Posted by
Average Voter on Sunday, June 08, 2008 11:32:31 AM
It would seem we have an error in the data:
A longstanding puzzle in Earth’s climate record has just been solved. Between 1940 and 1970 — right in the middle of a steady, post-Industrial warming trend — global mean temperatures mysteriously dropped, with the most precipitous drop in 1945. Experts have debated a handful of explanations, including an increase in anthropogenic sulfate emissions that blocked sunlight and anomalous atmosphere-ocean interactions. But a new study suggests that the story is much simpler: An abrupt change in how scientists measured temperatures above the ocean, not the climate itself, explains the slump.
Lead author of the study, David Thompson of Colorado State University in Colorado Springs found out how those measurements were being done.
From 1942 to August 1945, 80 percent of observations came from U.S. ships, which took their readings of sea-surface temperatures as seawater entered the engine cooling system. At the war’s end, ships from the United Kingdom resumed data collection as well. Within a year, half the observations in the record were British, with only 30 percent from U.S. ships. British sailors collected sea-surface temperature readings by dropping uninsulated buckets from the deck, reeling them up full of water, and measuring the temperature. While the engine room method tends to inflate measurements a bit because the water is near the hot ship engine, the bucket method tends to deflate them as the water cools when contacting ambient air, the team wrote. So that baffling mid-century downturn, they say, is an artifact of instrumentation.

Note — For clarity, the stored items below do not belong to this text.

# Values estimated by a neural network (not simulated directly)

yttrium nitride(0001) surface (P6_3/mmc, no. 194) by ML-r2SCAN+rVV10 => IP 3.74 eV
SnLi2Te3(110) surface (Cmc2_1, no. 36) by ML-r2SCAN+rVV10 => IP 5.62 eV
SnAl2CdN4(010) surface (Pmn2_1, no. 31) by ML-r2SCAN+rVV10 => IP 5.35 eV
Cu4Bi4K2Se9(20-1) surface (C2/m, no. 12) by ML-DFT-r2SCAN => IP 4.02 eV
Tl2SiTe4(001) surface (P2_1/c, no. 14) by ML-DFT-r2SCAN => IP 4.87 eV
YBiTe3(001) surface (P2_1/m, no. 11) by ML-r2SCAN+D4 => IP 5.67 eV
Ra2AlNbO6 (P63mc), (11-20) surface by ML-DFT-r2SCAN => IP 5.78 eV
Ga3AlO6 (Pna21), (010) surface by ML-DFT-r2SCAN => IP 7.38 eV
Sr7Y2O10 (R-3m), (0001) surface by ML-DFT-r2SCAN => IP 4.82 eV
cesium tungstate(001) surface (Pm, no. 6) by ML-DFT-r2SCAN => IP 5.68 eV
strontium orthoborate(110) surface (I-4, no. 82) by ML-r2SCAN+U+rVV10 => IP 4.32 eV
calcium bromide(0001) surface (P-3m1, no. 164) by ML-r2SCAN+rVV10 => IP 7.84 eV
Al3CuAs2Se2(001) surface (P-4m2, no. 115) by ML-DFT-r2SCAN => IP 5.51 eV
V6Rb4K4O19(103) surface (I4/m, no. 87) by ML-DFT-r2SCAN => IP 5.69 eV
Ba2CeF8 (C2/m), (010) surface by ML-DFT-r2SCAN => IP 7.83 eV
La4Ga2O9 (C2/c), (100) surface by ML-DFT-r2SCAN => IP 4.87 eV
SnCu3O5(100) surface (P2_1/c, no. 14) by ML-DFT-r2SCAN => IP 5.65 eV
CsZnPdF5 (Fdd2), (010) surface by ML-DFT-r2SCAN => IP 5.70 eV
magnesium hydrogen sulfate(012) surface (P2_1/c, no. 14) by ML-DFT-r2SCAN => IP 8.23 eV
YAgRbCl5(10-1) surface (C2/c, no. 15) by ML-r2SCAN+rVV10 => IP 6.65 eV
CdNa6GeSb4(101) surface (P2_1/m, no. 11) by ML-DFT-r2SCAN => IP 3.27 eV
Be3Ba2N3F(100) surface (Cmce, no. 64) by ML-DFT-r2SCAN => IP 2.22 eV
SnNa2SrS4(100) surface (I222, no. 23) by ML-r2SCAN+rVV10 => IP 6.33 eV
Na2I5Cl (Pmma), (001) surface by ML-DFT-r2SCAN => IP 6.17 eV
Surrogate-model predictions (not calculations)

Compound & Symmetry & Case & Theory & Remark & Result \\
\hline
CsAuS3 & C2/c & - & ML-HSE06 & - & estimated band gap 2.84 eV \\
Ba2Sc2SiPt8 & P4/n & - & ML-PBEsol & - & bulk resistivity at room temperature 27.9 uOhm cm \\
Nb2Ag2Te2Se2O9 & P1 & V_Se migration, ion charge: 2, path: the easiest & ML-r²SCAN on a learned potential's paths & - & activation barrier for hopping 1.49 eV \\
amorphous As20In26Ti29Se25 & - & - & ML-r²SCAN+rVV10 & a learned potential made the glass & density 5.51 g/cc \\
amorphous germanium-selenium-sulfur (22 at.% Ge, 41 at.% Se and 37 at.% S) & - & - & ML-r²SCAN+D3 & a learned potential made the glass & energy of formation (E_form) -0.13 eV atom⁻¹ \\
junction between β-Ga2O3 and β-AlGaO3 grown on β-Al0.25In0.25Ga1.5O3(010) & - & - & an ML model of a dielectric-dependent hybrid+SOC & this method failed a lab check & band offset CBM(second layer) − CBM(first layer) 1.04 eV \\
cubic SrPd2(100) on top of cubic ZnGa2O4(110) & - & - & ML-r²SCAN+rVV10 with HSE06 band edges & this method failed a lab check & electron Schottky barrier 0.73 eV \\
SrCaPdPt & P21/c & - & ML-r²SCAN & - & ΔE_f -0.77 eV atom⁻¹ \\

# Approximate values from a learned model for possibly hypothetical materials (not simulated directly)

strontium oxide in Fm-3m, Sr vacancy (V_Sr) diffusion, ion charge: 2, path: the easiest; ML-HSE06 on a learned potential's paths; migration barrier: 1.72 eV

A fitted model's guesses for possibly hypothetical materials

| Crystal | Space group | Case | Functional | Result |
|---|---|---|---|---|
| SrCa$_3$Ge$_2$ | Pmc2$_1$, #26 | - | ML-r²SCAN shifted to the HSE06 gap | Δn(λ → ∞) 0.077 |
| MgPdPt$_2$O$_6$ | R3, #146 | temp. 300 K | ML-r²SCAN+U | phonon frequency at which cumulative κ$_{lat}$ reaches 50% of the total 67.6 cm-1 |
| Sn$_2$Ni$_3$Zn | P4$_2$/mcm, #132 | - | ML-r²SCAN | bulk modulus of elasticity 134 GPa |
| Sr$_3$Ca$_2$Ti$_2$N$_6$ | C2/c, #15 | - | ML-r²SCAN | bulk modulus of elasticity 84 GPa |
| Pr$_6$Th$_2$Ge$_3$S$_6$ | R3m, #160 | - | ML-r²SCAN | stiffness coefficient c$_{13}$ 51 GPa |
| HfTiB4 | Imm2 | - | ML-r²SCAN | interband part of Im ε(ω) at a photon energy of 1.25 eV 30.8 |
| LaNiSi3 | Cmmm | - | ML-r²SCAN | ρ·λ 21.6 ×10⁻¹⁶ Ω m² |
| germanium(II) bromide | P31m, #157 | temp. 300 K | ML-r²SCAN | lattice thermal diffusivity 0.88 mm²/s |
| Ge(NH$_2$)$_2$F$_2$ | C2/m, #12 | - | ML-r²SCAN+rVV10 | highest long-wavelength LO phonon frequency ω$_{LO}$ 3602 cm-1 |
| Zr$_3$AuPt$_2$ | Cmmm, #65 | - | ML-r²SCAN | volume 18.8 A^3/atom |
| Mg$_2$GeTe$_4$ | I$\bar{4}$2m, #121 | - | ML-r²SCAN+rVV10 | electron effective mass along c 0.54 m0 |
| Y$_3$GdO | Pm$\bar{3}$m, #221 | - | ML-r²SCAN+rVV10 | absolute spin polarisation at the Fermi level 0.0 % |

Within ML-HSE06 with spin-orbit coupling where it matters, averaged at 300 K, over all directions, MgGa2SiAg2SeS6 [P-1] is found to have a mean hole mass in HSE06 of 1.89 mₑ.
NaSr2CaSbO5 [P3m1] was studied in ML-r2SCAN+rVV10, where its hole mass equals 2.58 m_e.
GdAlF6 [R-3] was studied in ML-r2SCAN+U, where its hole mass equals 10.4 m_e.
Lu4Hf3O12 [R-3] was studied in ML-r2SCAN, where its hole mass equals 3.6 m_e.
K3Sr(CO3)(PO4) [Pm] was studied in ML-r2SCAN, where its hole mass equals 10.2 m_e.
Within ML-r2SCAN, Mg2Be2TeSeO10 [P-1] is found to have a hole mass of 6.1 m_e.
MgGa2SnAs2P2 [Fm-3] was studied in ML-r2SCAN, where its hole mass equals 0.43 m_e.
Cs3Rb3Br4O [Pbcn] was studied in ML-r2SCAN+rVV10, where its hole mass equals 11.2 m_e.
* Ti2Mn2Al3Si2 in I4/mcm, (101) face: ML-DFT-LDA specific surface energy 2.13 J m⁻²
* Al2Zr(SO3)2F2 in Cmce, N incorporated on the O sublattice (N_{O}): ML-r2SCAN with HSE06 band edges (remark: further charges may be stable) donor level (+/0) above E_v 0.66 eV
* BaMg3Si2 in C2/m: ML-r2SCAN meta-GGA elastic shear modulus 32.8 GPa
* La4Ni7Ge12Ru in Pmm2: ML-r2SCAN meta-GGA predicted energy gap 0.00 eV
* Y2Hf7As7Os7Au in R-3m, (10-10) face: ML-DFT-LDA specific surface energy 1.93 J m⁻²
* KSrScCl6 in P-31c: ML-r2SCAN+rVV10 m_h 9.0 mₑ
* Sr2Ca4Bi3O2 in I4/mmm: ML-r2SCAN+rVV10 E_form -1.84 eV/atom
* MgInO2 in I-42d, pair of Mg_In and In_Mg antisite defects, charge: 0: ML-r2SCAN meta-GGA ΔE for site exchange of a nearby atom pair 0.27 eV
{"formula": "Na2Mn2OS2", "sg": "#139", "xc": "ML-r²SCAN", "electron effective mass m* [m_e]": 1.22}
{"formula": "LiInSeTe", "sg": "#9", "case": "lithium vacancy", "xc": "ML-r²SCAN with HSE06 band edges", "remark": "further charges may be stable", "acceptor level (−/0) above Ev [eV]": 0.41}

| formula | symmetry | functional | result |
|---|---|---|---|
| rhombohedral NaSr3OsO6 | R-3c, no. 167 | ML-HSE06 | electronic permittivity 3.97 |
| monoclinic Sr2UCuAgSe5 | P21, no. 4 | ML-r2SCAN and HSE06 | electronic permittivity 6.76 |
| monoclinic CuAs2O6 | C2/c, no. 15 | ML-HSE06 | electronic permittivity 3.11 |
| monoclinic scandium monosilicate | P21/c, no. 14 | ML-r²SCAN | electronic permittivity by r2SCAN 3.74 |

If this is how we measure sea temperature, than I think the whole record is up for debate. But they address that too.
Although the changes "could be another source of skepticism for those inclined to be skeptical” about climate models, Forest says, it won’t change most scientists’ verdict on the last hundred years: The world is warming. More scrupulous study only underscores their confidence. Forest, for one, is excited. “We’re going to continue to see updates in the next decades as we come up with more clever ways to analyze the data,” he says. “That’s the way the science moves forward.”
Since the temperatures are going to be corrected upwards, it will be more in line with the upward trend which bodes well for the believers rather than the skeptics. As for the ways in which data is collected, I would think they could come up with a more 'clever' idea.